Martin Rees Joins Silent Protest at Cambridge. (January 18, 2011)

About 250 protesters comprising Cambridge University academics, other members of Regent House (the official governing body of the University) and faculty from  Anglia Ruskin University, which has campuses in Cambridge and Chelmsford, yesterday gathered outside Great St Mary’s Church, opposite the university's Senate House, to hold a 3-minute silent protest against what they view as the government's "devastating" changes to higher education.

 

 

The  protest was organised by the Cambridge Academic Campaign for Higher Education (Cache), which has 300 supporters and which supported students' occupation of a room in the university's main administrative building last month as part of a campaign against the rise in tuition fees.

 

Dr.

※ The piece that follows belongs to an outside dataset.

First-principles data

In4SnTe7 in Pc, start: r²SCAN, carriers: electrons by G₀W₀@r2SCAN, with spin-orbit coupling where it matters, averaged at 300 K, over all directions => mean electron mass by G0W0 0.32 mₑ
LaTaO4 in Cmc21 by G₀W₀@r2SCAN, with spin-orbit coupling where it matters, averaged at 300 K, over all directions => mean electron mass by G0W0 1.76 mₑ
GaSbSe3 in Pnma by G₀W₀@r2SCAN, with spin-orbit coupling where it matters, averaged at 300 K, over all directions => mean electron mass by G0W0 0.526 mₑ
BaIn4Te7 in Pc, start: r²SCAN, carriers: electrons by G₀W₀@r2SCAN, with spin-orbit coupling where it matters, averaged at 300 K, over all directions => mean electron mass by G0W0 0.333 mₑ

David Hillman of King’s College said "We are trying to put across the point that we feel the University’s response has been insufficient and too meek in relation to government’s cuts. Cambridge University should lead in the opposition of the Browne Report's attempt to turn universities into market-based institutions."

 

Joining the protesters was the immediate past president of the Royal Society, Master of Trinity College, Professor Martin Rees. In speaking to Varsity, the Cambridge student newspaper, Lord Rees said he was in attendance of the protest with other academics because "We are concerned about the university system in general, not just Cambridge. We think it is right that the students should pay part of the cost of university, as the benefit is to both the student and the public. However there is a concern that there is no money under the new system especially for humanities. I support the way the university has handled the situation and the Vice Chancellor’s Statement. The university is fully concerned with the students' matters."

 

However, Ruth Watson, a lecturer in African history, said the university's "strategy was to maintain a silence in the hope that the problem of higher education funding went away". A comment made -- as was Dr Hillman's -- in response to a statement released by Cambridge that: "The university is awaiting details of the government's proposals before we can make a detailed response."